We went to a lot of cool parties during All-Star Weekend this past February, many of which served an open bar with tons of celebrities and athletes wandering around to brush elbows with, but only one of these parties was, well… the only word to describe it is “weird.”
The normal parties were what you’d expect—florescent lights, thunderous music, pools lined with tiki torches, guys in sport coats with gelled hair, groupies wearing clothes that could technically be classified as lingerie. But most importantly what these parties shared was a general sense of togetherness, entertainment, and flat-out good-spirited fun. Business like T-Mobile or Sprite or whomever would pay big bucks to make sure people had a good time, and occasionally you’d run into somebody cool, have a good laugh, and continue on with your evening.
Allen Iverson’s Reebok party, though, was not like the others. Not even a little bit.
Okay, so the beer was free and there was thunderous music, but the fun, the harmony, the brushing elbows—none of that happened here.
Pushing our way through the throngs at the bar en route to the dance floor, we quickly located Allen Iverson, but other than Larry Hughes we didn’t really see anybody else of note. We thought we’d go over and say hi, but as we approached, a couple of bouncers (who reminded me of Dot-Com and Grizz from “30 Rock”) let us know that this particular section of the party was off-limits.

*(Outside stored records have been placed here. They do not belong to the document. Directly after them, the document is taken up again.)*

DFT results

r2SCAN meta-GGA run on Ba2Ca2(PO4)2(SeO3) (P21/c) finished: shear modulus = 14 GPa, Young's modulus = 38 GPa
r2SCAN meta-GGA run on NaInSb (P-3m1) finished: shear modulus = 17 GPa, Young's modulus = 44 GPa
r2SCAN+rVV10 run on La2Ti3O9 (C2/m) finished: shear modulus = 99 GPa, Young's modulus = 255 GPa
DFT (PBEsol) run on Zr5Si4 (P41212) finished: shear modulus = 91 GPa, Young's modulus = 225 GPa
r2SCAN meta-GGA run on LiGaPo2 (I-42d) finished: shear modulus = 11 GPa, Young's modulus = 29 GPa
r2SCAN meta-GGA run on Zn3In2O6 (P1) finished: shear modulus = 46 GPa, Young's modulus = 124 GPa
r2SCAN meta-GGA run on MgGa2GeN4 (Pmn21) finished: shear modulus = 102 GPa, Young's modulus = 257 GPa
r2SCAN+rVV10 run on HfMoO4 (P21/c) finished: shear modulus = 116 GPa, Young's modulus = 303 GPa
r2SCAN meta-GGA run on Zr2Ru5SiB2 (P4/mbm) finished: shear modulus = 135 GPa, Young's modulus = 346 GPa
r2SCAN meta-GGA run on Os2Pt (Cmcm) finished: shear modulus = 149 GPa, Young's modulus = 393 GPa
r2SCAN meta-GGA run on GdYCu4 (Imm2) finished: shear modulus = 19 GPa, Young's modulus = 54 GPa
r2SCAN meta-GGA run on LiHgAsO4 (Cmcm) finished: shear modulus = 19 GPa, Young's modulus = 53 GPa
r2SCAN meta-GGA run on ZnSO4 (Pnma) finished: shear modulus = 39 GPa, Young's modulus = 101 GPa
r2SCAN meta-GGA run on Ta5Mo4Fe (R-3m) finished: shear modulus = 96 GPa, Young's modulus = 254 GPa
r2SCAN meta-GGA run on ScTaRu2 (Fm-3m) finished: shear modulus = 111 GPa, Young's modulus = 286 GPa
r2SCAN meta-GGA run on Y4CO3 (P2/c) finished: shear modulus = 100 GPa, Young's modulus = 245 GPa
r2SCAN+rVV10 run on BiAsSe (Pnma) finished: shear modulus = 25 GPa, Young's modulus = 61 GPa
r2SCAN+rVV10 run on FeNbSe3 (P21/m) finished: shear modulus = 21 GPa, Young's modulus = 53 GPa
r2SCAN+rVV10 run on Zr5Ti7O24 (Pc) finished: shear modulus = 78 GPa, Young's modulus = 206 GPa
r2SCAN meta-GGA run on CaAg2O4 (I41/a) finished: shear modulus = 49 GPa, Young's modulus = 129 GPa
r2SCAN meta-GGA run on Pr2MgGe2 (P4/mbm) finished: shear modulus = 50 GPa, Young's modulus = 121 GPa
r2SCAN meta-GGA run on Zr2PtAl3 (P63/mmc) finished: shear modulus = 93 GPa, Young's modulus = 229 GPa
r2SCAN meta-GGA run on Na2BiO3 (C2/c) finished: shear modulus = 49 GPa, Young's modulus = 122 GPa
r2SCAN meta-GGA run on Hf5TiN5 (C2/m) finished: shear modulus = 139 GPa, Young's modulus = 351 GPa
r2SCAN meta-GGA run on Ba2CuScO4 (P4/mmm) finished: shear modulus = 39 GPa, Young's modulus = 103 GPa
r2SCAN meta-GGA run on GdB2O4(OH) (P21/c) finished: shear modulus = 95 GPa, Young's modulus = 241 GPa
r2SCAN meta-GGA run on ReP3 (Pnma) finished: shear modulus = 139 GPa, Young's modulus = 333 GPa
r2SCAN+rVV10 run on Sc5Si6 (Cmmm) finished: shear modulus = 71 GPa, Young's modulus = 175 GPa
r2SCAN+rVV10 run on Al2S3 (P-3m1) finished: shear modulus = 25 GPa, Young's modulus = 63 GPa
r2SCAN+rVV10 run on Nb2Te3 (C2/m) finished: shear modulus = 33 GPa, Young's modulus = 83 GPa
r2SCAN meta-GGA run on BaNb4O6 (P4/mmm) finished: shear modulus = 121 GPa, Young's modulus = 303 GPa
r2SCAN meta-GGA run on Sc5Ge3 (P63/mcm) finished: shear modulus = 73 GPa, Young's modulus = 172 GPa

We looked around, noticing that the entire dance floor area was divided in two by a long, undulating white sofa. On our side was an interesting combination of losers (including, of course, ourselves)—wannabe gangsters, average-to-unattractive ladies, and white partyboys looking for a good-looking girl to grind up against. On Iverson’s side stood Iverson, Hughes, a couple of dudes from each guys’ posse, and what looked to be the scantily-clad cast reunion from all of Jay-Z’s music videos.
I literally felt segregated, like when Chuck Berry got hot in the 50s and the concert crowd were cut in half, separated by cops, to keep the whites from the blacks. Only this wasn’t a racial thing. It was more like, those worthy versus those not worthy.
The truly strange thing was when Iverson, for seemingly no reason whatsoever, stood atop the dividing couch, right in the center of the room, and just stood there drinking his drink. Those average-to-unattractive ladies I mentioned earlier flocked to that zone of the couch and sort of did a reach-up thing like they were teeny-boppers in the front row of a Backstreet Boys concert. My two colleagues and I looked at each other after about fifteen minutes of trying to enjoy ourselves and left.
It was weird.
For all his talent, Iverson just isn’t the coolest dude I’ve ever met. I’m positive it wouldn’t hurt his feelings to hear me say this, but it’s simply the truth. But I come from a different world than he does, I suppose. We’re not supposed to get along. It’s the classic Romeo & Juliet plotline. Boy meets basketball star, but because of differing lifestyles they can never be friends. I think this ends with me either drinking poison or stabbing myself in the chest with a rapier. Either way, it would show A.I. my commitment to being let onto his side of the dance floor.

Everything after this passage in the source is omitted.